A complementary view of the execution of a Prolog program as a search tree is the "Byrd Box Model". If have collected a few notes. They are less than perfect but here they are: About the "Byrd Box Model". Take a look.
Anyway, back to that program.
It is informative to run it through the debugger, but as replacement solution, we can add some printing statements:
p(X, Y) :-
format("p(~q,~q) clause #1\n",[X,Y]),
q(X, Y),
format("In p/2, success with q(~q,~q)\n",[X,Y]).
p(X, Y) :-
format("p(~q,~q) clause #2\n",[X,Y]),
r(X, Y),
format("In p/2, success with r(~q,~q)\n",[X,Y]).
q(X, Y) :-
format("q(~q,~q)\n",[X,Y]),
s(X),
format("In q/2, success with s(~q)\n",[X]),
t(Y),
format("In q/2, success with t(~q)\n",[Y]).
r(X, Y) :-
format("r(~q,~q)\n",[X,Y]),
u(X, Y),
format("In r/2, success with r(~q,~q)\n",[X,Y]).

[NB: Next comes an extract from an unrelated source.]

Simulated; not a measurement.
{"formula": "Ag2P3", "space_group": "C2/m", "property": "point defect", "of": {"defect": "P vacancy", "site": ["P", "8j", 0.1698, 0.3814, 0.6846]}, "method": {"name": "DD-RSH-CAM supercell at one k-point, with the atoms held where r²SCAN left them after a search in PBEsol, and corrected for its size", "program": "VASP 6.6.1, with our DFT code for the band gap and the permittivities, and pydefect 0.10.1 for the correction", "known_error": "This sort of defect wasn't checked systematically, but donors' levels deeper than 0.1 eV were 0.4 eV from measured ones on average, and anion vacancies' 0.2 eV."}, "notes": ["Only the nearest neighbours are listed, so longer bonds may be left out."], "values": {"host_band_gap_eV": 1.09, "stable_charges": [1, -1], "further_charges_may_be_stable": true, "transition_levels": [{"charges": "+1/-1", "above_valence_band_eV": 0.78, "below_conduction_band_eV": 0.31}]}, "structure": {"cell": {"a": 5.984, "b": 14.839, "c": 4.681, "beta": 109.64}, "sites": [["Ag", "4e", 0.25, 0.25, 0], ["Ag", "4h", 0, 0.1007, 0.5], ["P", "4i", 0.32, 0, 0.0256], ["P", "8j", 0.1698, 0.3814, 0.6846]], "relaxed_in": "r²SCAN", "starting_structure": "a calculated one, made by putting other elements into a structure from the Materials Project or the Crystallography Open Database and relaxing it with the learned potential PET-OMat"}, "ground_state": {"method": "r²SCAN", "program": "our DFT code", "energy_above_hull_meV_per_atom": 14, "magnetic_order": "none"}, "notes_on_the_results": {"notes": ["Charges from +3 to −1 were calculated, in a supercell of 50 atoms whose images lie 9.8 Å apart. There, at one mean-value k-point, away from Γ, VASP relaxed 15 defect structures with PBEsol, and then, with r²SCAN, the best at each charge that the defect held. A relaxation stops, often at its first step in the second functional, once it is predicted to gain under 4 meV more in the first or 8 meV in the second, and that gain is counted. One that runs out of steps may have up to 50 meV left. The size correction (after Kumagai and Oba) uses a static permittivity of 13.4 to 17.9 by axis. Of two sites it is on the one that is lowest at a charge of +1, by 0.04 eV in PBEsol. Its other charges were started only there, and on another site its levels may differ.", "VASP then ran DD-RSH-CAM on three of the defect's structures and on the perfect cell, with the atoms held. Those are the states that were stable in r²SCAN or might become so, and the hybrid hasn't tested any other charge. The valence-band top is the perfect cell's highest level, moved by r²SCAN's step from its k-point to the true top, and the gap of 1.1 eV is DD-RSH-CAM's by our DFT code. DD-RSH-CAM's share of exact exchange falls from 100% at short range to 8% at long range, which is the inverse of the crystal's electronic permittivity, and is half way between at 0.4 Å.", "As the Fermi level rises through the gap, the defect's charge goes from +1 to −1. (+1/−1) lies 0.78 eV above the valence-band top and 0.31 eV below the conduction-band bottom. It takes more than one electron at once, but there the charge 0 lies 0.10 eV higher, so near that a negative U isn't shown.", "Counting from the valence-band top, the study from r²SCAN's energies, in HSE06's gap of 1.0 eV, has (+1/−1) at 0.68 eV. That puts (+1/−1) 0.34 eV below HSE06's conduction-band bottom.", "At a charge of +1, one P atom nearby moves 1.0 Å, to lie between two empty sites, and then has 2 P at 2.29 Å and 3 Ag at 2.70 to 2.78 Å. At a charge of −1, its 2 nearest P (at first 2.18 to 2.21 Å away) move by up to 0.1 Å outwards and 0.4 Å inwards, and its 2 nearest Ag (at first 2.39 to 2.42 Å away) move about 0.4 Å inwards.", "The remaining notes are on the crystal's structure and ground state.", "At its size, the gap in r²SCAN is typically 20 to 40% too narrow, by our tests, and can be under half the real one."]}, "run_times": {"this_property": ["Our DFT code, r²SCAN DFPT permittivity and Born charges with their ground state (10 atoms, 135 k-points, further k-points of its own for the field's response): 61 s on 16 vCPUs (Intel Xeon).", "Our DFT code, RPA@r²SCAN dielectric matrix at one q-point with its ground state (10 atoms, 3 k-points, 816 empty bands, 150 eV screening cutoff): 19 s on 16 vCPUs (Intel Xeon).", "Our DFT code, DD-RSH-CAM single point (10 atoms, 81 k-points): 68 s on 16 vCPUs (Intel Xeon).", "Our DFT code, DD-RSH-CAM's screened stand-in single point with band energies (10 atoms, 81 k-points, bands at 8 k-points): 2.4 min on 16 vCPUs (Intel Xeon).", "Our DFT code, r²SCAN single point (10 atoms, 48 k-points): 8 s on 4 vCPUs (Intel Xeon Platinum 8488C).", "Our DFT code, HSE06 single point with band energies (10 atoms, 81 k-points, bands at 8 k-points): 2.7 min on 16 vCPUs (Intel Xeon).", "Our DFT code, r²SCAN single point with band energies (10 atoms, 108 k-points, bands at 4 k-points): 3 s on one H100 GPU.", "Our DFT code, r²SCAN DFPT Γ-point phonons, permittivity and Born charges with their ground state (10 atoms, 135 k-points, further k-points of its own for the field's response): 67 s on 16 vCPUs (AMD EPYC).", "pydefect, finite-size charge corrections, 16 runs: 2 to 3 s each on 4 vCPUs, summing to 41 s.", "Its runs, timed or not, include those on the perfect crystal, and the semilocal search for the defect's structures."]}}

s(f(a)) :- format("Fact s(f(a))\n").
t(g(b)) :- format("Fact t(g(b))\n").
u(a, g(b)) :- format("Fact u(a,g(b))\n").
Running this brings:
?- p(a,g(Y)).
p(a,g(_1054)) clause #1
q(a,g(_1054))
p(a,g(_1054)) clause #2
r(a,g(_1054))
Fact u(a,g(b))
In r/2, success with r(a,g(b))
In p/2, success with r(a,g(b))
Y = b.
We can deduce the search:
- Start at p/2
- Go to q/2
- Here we fail, there is no s(X), so we backtrack to p/2 and try another clause (the next child of the OR node)
- At p/2 again
- Go to r/2
- We are hitting the bottom of the tree: a fact!
- And all that remains is to execute children of AND nodes that perform printout.
Don't know whether that makes things clearer?
One last Q, the facts having nested facts, IE
s(f(a))
where f is undefined, can I assume this is syntactically equal to s(a)?
Absolutely not. s(f(a)) is a syntactic structure. Nothing in it needs to be "defined" and nothing of it will be evaluted. It is different from s(a), another syntactic structure. This can be seen on the Prolog toplevel:
?- s(f(a)) == s(a).
false.